= YOUR INSTRUCTIONS =
In the text on the archive "Artistic Practices: Housing as social agreement", which leitmotif explores the role of the artist as social designer?

= SELECTED TEXT =
Sunday, October 9, 2016

Artistic Practices: Housing as social agreement Οngoing archive


Kosmonaut House, 2007. Wood, acrylic, 68 x70 x 27 cm. 

Postwar capitalism in the West has promoted its growth on the ideal of house ownership (with recent catastrophic financial effects) in a process of commodification of necessities of life. Commodification of housing though, more than being just a method of capital accumulation, resulted in the reconceptualisation of public and private space. Pierre Bourdieu describes a person’s existential relation to their position in terms of the social status conferred by the appropriation/possession of a particular extent of physical space: “Each agent may be characterized by the place where he or she is situated more or less permanently, that is, by her place of residence (those who are “without hearth or home,” without “permanent residence” … have almost no social existence—see the political status of the homeless) … It is also characterized by the place it legally occupies in space through properties (houses and apartments or offices, land for cultivation or residential development, etc.) which are more or less congesting … . It follows that the locus and the place occupied by an agent in appropriated social space are excellent indicators of his or her position in social space.
Nowadays, in the wake of the recent housing crises which have subverted the notion of housing as a consumer commodity, co-housing and community projects emerge as answers to the “Housing Question”. This shift towards collective solutions has been addressed by artistic, architectural and curatorial initiatives that over the past five decade have variously depicted and intervened into this unevenly developing urban condition.
Artistic Practices: Housing as social agreement” is an ongoing archive aiming to unfold a cartography of approaches by artists to the notion of the house, investigate and challenge the ways in which housing is not only imagined, but also effectuated by artists. Furthermore intends to point out the ways in which forms of cultural production can be reclaimed as tools with which to design, defend and reinvent social space.
The works featured in the archive are organized around four leitmotifs :‘Housing as utopia”, highlights the transformative, disruptive potential of housing in the social imagination, as the first step to a radical autonomy.“Housing as uneven development “raises the issues of inequalities in the distribution of the right to housing. Housing as dystopic construction” illustrated by a series of projects that explore the conflicts and correlations between the represented space of and the social and political action. “Housing as community building” explores the role of artist as social designer, the statial practices of commons, and arts based revitalization of under-resourced urban areas.

= EXCERPTED DATA =

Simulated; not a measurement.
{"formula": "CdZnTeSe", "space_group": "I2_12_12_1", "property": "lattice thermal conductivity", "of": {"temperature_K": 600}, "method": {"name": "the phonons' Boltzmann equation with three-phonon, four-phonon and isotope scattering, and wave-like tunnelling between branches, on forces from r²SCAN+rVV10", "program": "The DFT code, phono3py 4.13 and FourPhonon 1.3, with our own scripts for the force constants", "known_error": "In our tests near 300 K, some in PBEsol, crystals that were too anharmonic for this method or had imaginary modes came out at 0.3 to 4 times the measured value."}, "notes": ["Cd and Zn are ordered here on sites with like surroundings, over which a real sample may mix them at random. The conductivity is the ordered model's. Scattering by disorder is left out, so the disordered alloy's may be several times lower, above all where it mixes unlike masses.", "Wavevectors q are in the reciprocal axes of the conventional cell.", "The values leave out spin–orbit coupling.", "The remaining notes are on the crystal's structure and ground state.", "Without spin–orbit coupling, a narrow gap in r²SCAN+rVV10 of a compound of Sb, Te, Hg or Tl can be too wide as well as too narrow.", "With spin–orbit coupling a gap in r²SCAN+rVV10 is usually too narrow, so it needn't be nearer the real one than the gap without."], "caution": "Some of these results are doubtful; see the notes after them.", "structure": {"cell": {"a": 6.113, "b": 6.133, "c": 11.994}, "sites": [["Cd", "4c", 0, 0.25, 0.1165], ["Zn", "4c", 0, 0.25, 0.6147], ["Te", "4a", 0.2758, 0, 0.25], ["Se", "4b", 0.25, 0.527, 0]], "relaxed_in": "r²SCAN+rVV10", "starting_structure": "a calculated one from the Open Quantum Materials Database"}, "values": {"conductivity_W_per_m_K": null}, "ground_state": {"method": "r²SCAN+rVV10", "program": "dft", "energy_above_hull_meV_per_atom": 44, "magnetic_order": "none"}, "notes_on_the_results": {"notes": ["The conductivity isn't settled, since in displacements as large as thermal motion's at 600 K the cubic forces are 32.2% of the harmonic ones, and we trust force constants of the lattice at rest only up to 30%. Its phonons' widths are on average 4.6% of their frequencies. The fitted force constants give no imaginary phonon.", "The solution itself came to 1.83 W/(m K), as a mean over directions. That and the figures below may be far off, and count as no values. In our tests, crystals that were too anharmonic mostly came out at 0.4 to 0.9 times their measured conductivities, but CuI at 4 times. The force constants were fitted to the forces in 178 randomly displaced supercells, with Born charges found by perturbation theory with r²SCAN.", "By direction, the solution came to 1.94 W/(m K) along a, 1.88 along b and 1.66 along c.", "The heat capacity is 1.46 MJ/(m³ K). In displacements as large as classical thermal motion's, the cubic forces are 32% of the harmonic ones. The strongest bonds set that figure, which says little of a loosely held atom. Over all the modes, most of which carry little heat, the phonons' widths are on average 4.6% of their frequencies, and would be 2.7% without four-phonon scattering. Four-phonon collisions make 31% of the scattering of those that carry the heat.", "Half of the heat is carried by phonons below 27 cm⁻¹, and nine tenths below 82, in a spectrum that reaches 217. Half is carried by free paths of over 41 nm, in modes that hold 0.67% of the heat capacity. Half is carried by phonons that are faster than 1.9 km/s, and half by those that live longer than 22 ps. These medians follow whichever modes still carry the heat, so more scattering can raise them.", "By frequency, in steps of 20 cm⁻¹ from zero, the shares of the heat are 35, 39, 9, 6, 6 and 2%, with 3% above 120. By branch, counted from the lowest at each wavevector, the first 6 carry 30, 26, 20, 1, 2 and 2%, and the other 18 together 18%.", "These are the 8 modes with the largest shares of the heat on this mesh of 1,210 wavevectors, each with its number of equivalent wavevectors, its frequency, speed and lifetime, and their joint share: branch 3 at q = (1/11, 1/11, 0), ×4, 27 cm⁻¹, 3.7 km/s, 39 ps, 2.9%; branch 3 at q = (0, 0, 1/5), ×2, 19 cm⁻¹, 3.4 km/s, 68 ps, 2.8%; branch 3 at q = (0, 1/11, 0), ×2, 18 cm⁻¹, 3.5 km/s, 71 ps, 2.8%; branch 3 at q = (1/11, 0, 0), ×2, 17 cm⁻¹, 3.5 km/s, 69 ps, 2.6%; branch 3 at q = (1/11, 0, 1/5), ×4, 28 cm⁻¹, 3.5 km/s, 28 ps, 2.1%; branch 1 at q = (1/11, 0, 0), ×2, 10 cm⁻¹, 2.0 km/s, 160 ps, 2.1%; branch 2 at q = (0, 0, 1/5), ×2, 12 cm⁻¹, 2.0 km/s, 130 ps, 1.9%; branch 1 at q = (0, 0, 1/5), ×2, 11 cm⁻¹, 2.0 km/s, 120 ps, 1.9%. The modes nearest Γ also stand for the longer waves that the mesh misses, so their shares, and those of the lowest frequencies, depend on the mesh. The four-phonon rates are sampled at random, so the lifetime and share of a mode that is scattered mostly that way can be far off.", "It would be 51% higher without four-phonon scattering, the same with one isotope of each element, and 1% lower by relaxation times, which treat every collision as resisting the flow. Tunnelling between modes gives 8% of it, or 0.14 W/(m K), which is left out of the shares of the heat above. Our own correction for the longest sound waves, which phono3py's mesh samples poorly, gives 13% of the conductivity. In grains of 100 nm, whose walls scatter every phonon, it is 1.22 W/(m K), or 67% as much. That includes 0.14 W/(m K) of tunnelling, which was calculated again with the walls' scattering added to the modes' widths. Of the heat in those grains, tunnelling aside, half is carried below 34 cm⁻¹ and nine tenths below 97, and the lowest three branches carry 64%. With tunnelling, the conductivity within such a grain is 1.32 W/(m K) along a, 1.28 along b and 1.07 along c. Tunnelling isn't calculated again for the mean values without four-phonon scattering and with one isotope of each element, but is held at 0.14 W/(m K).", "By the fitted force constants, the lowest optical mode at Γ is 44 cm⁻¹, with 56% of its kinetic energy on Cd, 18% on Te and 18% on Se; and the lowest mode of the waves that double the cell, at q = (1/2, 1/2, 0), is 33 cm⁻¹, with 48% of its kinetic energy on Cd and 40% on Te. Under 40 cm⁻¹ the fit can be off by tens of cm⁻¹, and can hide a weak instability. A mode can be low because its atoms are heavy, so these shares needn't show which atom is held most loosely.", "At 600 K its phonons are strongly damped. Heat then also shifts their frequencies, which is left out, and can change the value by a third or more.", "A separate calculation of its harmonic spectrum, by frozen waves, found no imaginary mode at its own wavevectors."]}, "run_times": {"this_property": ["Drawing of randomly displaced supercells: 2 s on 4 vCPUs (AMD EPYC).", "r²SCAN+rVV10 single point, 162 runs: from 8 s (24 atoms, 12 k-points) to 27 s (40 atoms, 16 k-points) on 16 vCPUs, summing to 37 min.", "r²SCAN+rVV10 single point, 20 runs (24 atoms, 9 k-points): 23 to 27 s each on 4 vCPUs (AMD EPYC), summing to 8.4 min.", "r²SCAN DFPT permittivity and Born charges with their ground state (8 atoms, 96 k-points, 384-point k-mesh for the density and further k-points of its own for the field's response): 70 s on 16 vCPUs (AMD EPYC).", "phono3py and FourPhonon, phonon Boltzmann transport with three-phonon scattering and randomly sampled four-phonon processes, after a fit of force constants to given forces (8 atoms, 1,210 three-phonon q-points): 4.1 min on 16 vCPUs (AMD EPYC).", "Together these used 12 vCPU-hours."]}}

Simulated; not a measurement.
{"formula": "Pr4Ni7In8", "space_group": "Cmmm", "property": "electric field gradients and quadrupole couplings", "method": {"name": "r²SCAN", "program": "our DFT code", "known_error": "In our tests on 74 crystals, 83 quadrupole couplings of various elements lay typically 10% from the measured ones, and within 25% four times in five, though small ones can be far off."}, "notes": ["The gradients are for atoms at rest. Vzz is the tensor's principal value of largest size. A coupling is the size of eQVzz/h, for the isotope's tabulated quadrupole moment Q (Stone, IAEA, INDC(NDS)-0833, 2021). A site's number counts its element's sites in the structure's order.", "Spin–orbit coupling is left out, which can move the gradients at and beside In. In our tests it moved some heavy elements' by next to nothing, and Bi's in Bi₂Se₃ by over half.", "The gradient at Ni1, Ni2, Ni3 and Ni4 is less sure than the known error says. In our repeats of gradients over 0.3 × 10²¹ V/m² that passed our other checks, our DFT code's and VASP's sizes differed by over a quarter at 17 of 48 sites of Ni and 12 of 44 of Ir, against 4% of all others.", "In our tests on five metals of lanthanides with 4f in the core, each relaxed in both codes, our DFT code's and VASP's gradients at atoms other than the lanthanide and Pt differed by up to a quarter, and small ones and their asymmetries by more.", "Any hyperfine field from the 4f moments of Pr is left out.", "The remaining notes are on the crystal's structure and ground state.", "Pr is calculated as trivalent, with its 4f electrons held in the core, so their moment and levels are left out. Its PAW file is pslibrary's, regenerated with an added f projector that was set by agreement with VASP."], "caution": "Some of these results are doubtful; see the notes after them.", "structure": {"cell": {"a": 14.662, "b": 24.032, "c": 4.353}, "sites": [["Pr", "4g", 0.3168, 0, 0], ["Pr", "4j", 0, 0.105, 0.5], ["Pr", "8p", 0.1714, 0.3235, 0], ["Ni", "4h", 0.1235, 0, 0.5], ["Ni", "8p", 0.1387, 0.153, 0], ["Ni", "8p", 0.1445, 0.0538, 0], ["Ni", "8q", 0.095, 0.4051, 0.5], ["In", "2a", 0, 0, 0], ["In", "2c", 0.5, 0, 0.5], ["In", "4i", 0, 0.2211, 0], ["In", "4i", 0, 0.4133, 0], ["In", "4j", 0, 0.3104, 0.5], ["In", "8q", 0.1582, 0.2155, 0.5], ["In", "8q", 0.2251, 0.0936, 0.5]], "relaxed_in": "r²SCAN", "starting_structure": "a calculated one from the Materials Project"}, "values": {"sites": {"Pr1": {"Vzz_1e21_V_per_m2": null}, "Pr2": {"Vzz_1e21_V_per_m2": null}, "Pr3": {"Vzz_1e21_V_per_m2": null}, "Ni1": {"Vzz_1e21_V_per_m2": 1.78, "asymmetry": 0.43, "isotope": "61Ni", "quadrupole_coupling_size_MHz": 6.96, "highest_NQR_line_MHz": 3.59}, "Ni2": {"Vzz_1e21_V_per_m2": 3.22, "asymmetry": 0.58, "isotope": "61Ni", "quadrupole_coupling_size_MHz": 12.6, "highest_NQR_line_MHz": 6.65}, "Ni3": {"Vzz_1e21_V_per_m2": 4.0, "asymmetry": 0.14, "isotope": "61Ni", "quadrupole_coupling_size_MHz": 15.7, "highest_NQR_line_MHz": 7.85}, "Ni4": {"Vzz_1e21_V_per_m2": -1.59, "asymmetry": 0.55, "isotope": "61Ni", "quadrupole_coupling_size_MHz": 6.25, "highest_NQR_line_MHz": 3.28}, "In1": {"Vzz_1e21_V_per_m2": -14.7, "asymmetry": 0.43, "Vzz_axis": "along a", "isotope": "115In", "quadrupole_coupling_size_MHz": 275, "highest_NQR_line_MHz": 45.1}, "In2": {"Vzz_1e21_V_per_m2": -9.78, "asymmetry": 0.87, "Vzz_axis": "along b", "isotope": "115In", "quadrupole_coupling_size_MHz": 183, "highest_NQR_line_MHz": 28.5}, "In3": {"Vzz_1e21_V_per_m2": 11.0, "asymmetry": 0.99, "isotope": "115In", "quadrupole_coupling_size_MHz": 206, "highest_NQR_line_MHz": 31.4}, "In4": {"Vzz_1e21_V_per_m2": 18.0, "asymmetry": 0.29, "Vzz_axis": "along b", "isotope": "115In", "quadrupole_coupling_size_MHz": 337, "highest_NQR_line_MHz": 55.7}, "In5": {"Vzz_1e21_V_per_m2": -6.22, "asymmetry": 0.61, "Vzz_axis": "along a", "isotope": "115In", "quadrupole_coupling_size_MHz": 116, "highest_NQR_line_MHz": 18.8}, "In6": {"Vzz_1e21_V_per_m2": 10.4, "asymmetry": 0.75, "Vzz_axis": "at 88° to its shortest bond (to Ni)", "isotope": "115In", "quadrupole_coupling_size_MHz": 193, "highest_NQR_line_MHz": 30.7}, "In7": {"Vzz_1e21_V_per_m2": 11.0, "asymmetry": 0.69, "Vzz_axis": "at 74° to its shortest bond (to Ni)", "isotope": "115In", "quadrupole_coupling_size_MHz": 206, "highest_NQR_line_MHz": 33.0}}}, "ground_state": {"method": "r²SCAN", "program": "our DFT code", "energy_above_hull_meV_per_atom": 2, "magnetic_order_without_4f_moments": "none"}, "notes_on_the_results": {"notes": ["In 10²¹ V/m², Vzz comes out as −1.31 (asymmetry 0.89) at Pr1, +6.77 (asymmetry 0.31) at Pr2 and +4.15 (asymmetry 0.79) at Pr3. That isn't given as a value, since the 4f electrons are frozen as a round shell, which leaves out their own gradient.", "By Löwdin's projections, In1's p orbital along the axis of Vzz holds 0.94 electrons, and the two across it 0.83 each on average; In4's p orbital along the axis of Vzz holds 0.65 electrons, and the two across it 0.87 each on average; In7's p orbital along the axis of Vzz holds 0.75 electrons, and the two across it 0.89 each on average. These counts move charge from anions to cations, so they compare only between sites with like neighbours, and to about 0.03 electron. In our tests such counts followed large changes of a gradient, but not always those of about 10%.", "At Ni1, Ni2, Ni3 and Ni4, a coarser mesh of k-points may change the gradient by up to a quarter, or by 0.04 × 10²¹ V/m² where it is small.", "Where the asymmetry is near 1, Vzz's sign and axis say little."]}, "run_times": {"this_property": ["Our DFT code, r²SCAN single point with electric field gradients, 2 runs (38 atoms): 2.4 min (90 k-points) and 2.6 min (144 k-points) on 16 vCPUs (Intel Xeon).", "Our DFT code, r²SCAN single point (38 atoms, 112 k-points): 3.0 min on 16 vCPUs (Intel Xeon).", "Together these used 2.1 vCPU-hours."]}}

...

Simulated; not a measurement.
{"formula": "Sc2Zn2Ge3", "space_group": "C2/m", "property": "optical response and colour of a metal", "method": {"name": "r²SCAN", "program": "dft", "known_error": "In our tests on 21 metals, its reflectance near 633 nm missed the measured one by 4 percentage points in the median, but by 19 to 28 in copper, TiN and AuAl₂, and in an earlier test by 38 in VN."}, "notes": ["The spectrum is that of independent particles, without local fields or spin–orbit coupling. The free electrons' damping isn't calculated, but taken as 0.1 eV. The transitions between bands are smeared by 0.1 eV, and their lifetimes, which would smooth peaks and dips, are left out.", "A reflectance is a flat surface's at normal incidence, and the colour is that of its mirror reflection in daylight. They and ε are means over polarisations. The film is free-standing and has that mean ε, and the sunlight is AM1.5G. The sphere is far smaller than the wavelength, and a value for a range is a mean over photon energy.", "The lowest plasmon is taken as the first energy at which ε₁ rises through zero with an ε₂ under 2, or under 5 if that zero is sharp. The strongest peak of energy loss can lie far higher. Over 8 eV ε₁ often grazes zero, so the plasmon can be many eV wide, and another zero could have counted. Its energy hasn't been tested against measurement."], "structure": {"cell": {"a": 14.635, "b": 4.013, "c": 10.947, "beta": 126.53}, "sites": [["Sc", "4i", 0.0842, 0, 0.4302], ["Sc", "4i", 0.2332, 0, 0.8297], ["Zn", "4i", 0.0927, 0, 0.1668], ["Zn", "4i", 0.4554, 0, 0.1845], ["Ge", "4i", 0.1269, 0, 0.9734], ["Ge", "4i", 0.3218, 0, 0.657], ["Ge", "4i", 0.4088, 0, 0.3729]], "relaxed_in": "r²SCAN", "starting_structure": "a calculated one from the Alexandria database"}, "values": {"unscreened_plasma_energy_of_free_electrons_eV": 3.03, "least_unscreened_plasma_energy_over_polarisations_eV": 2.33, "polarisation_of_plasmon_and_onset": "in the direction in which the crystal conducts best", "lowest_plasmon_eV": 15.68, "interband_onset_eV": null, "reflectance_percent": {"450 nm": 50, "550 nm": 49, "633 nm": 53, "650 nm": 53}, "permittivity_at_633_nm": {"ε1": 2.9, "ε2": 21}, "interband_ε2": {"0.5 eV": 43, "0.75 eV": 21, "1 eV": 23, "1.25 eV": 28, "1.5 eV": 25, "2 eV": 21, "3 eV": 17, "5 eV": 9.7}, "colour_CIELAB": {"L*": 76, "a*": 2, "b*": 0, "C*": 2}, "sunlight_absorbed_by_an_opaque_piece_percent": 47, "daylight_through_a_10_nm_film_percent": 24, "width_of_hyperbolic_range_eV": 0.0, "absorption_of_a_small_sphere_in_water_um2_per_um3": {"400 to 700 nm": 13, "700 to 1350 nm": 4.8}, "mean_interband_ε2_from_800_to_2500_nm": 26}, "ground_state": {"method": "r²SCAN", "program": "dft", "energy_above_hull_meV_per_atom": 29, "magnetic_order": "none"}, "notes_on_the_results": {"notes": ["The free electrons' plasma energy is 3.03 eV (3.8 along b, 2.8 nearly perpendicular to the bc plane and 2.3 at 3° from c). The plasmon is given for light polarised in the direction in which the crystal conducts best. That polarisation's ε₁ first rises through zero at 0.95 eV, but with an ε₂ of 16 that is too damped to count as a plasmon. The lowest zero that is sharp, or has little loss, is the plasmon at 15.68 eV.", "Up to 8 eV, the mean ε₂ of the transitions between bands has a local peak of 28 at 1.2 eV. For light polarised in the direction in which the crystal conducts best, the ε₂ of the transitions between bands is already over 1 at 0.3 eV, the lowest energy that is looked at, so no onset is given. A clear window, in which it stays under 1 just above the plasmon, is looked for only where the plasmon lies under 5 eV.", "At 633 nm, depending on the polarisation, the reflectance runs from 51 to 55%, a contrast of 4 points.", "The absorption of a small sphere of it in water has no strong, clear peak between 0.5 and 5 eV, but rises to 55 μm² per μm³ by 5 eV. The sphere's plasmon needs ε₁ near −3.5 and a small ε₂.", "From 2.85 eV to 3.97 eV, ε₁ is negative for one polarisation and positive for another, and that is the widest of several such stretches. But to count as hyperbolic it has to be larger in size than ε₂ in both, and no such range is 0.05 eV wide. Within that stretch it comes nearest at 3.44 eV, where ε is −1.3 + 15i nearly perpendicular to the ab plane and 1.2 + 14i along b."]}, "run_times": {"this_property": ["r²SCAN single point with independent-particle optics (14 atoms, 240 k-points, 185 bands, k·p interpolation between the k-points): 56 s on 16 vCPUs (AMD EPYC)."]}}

= RESPONSE BOX =
"Housing as community building"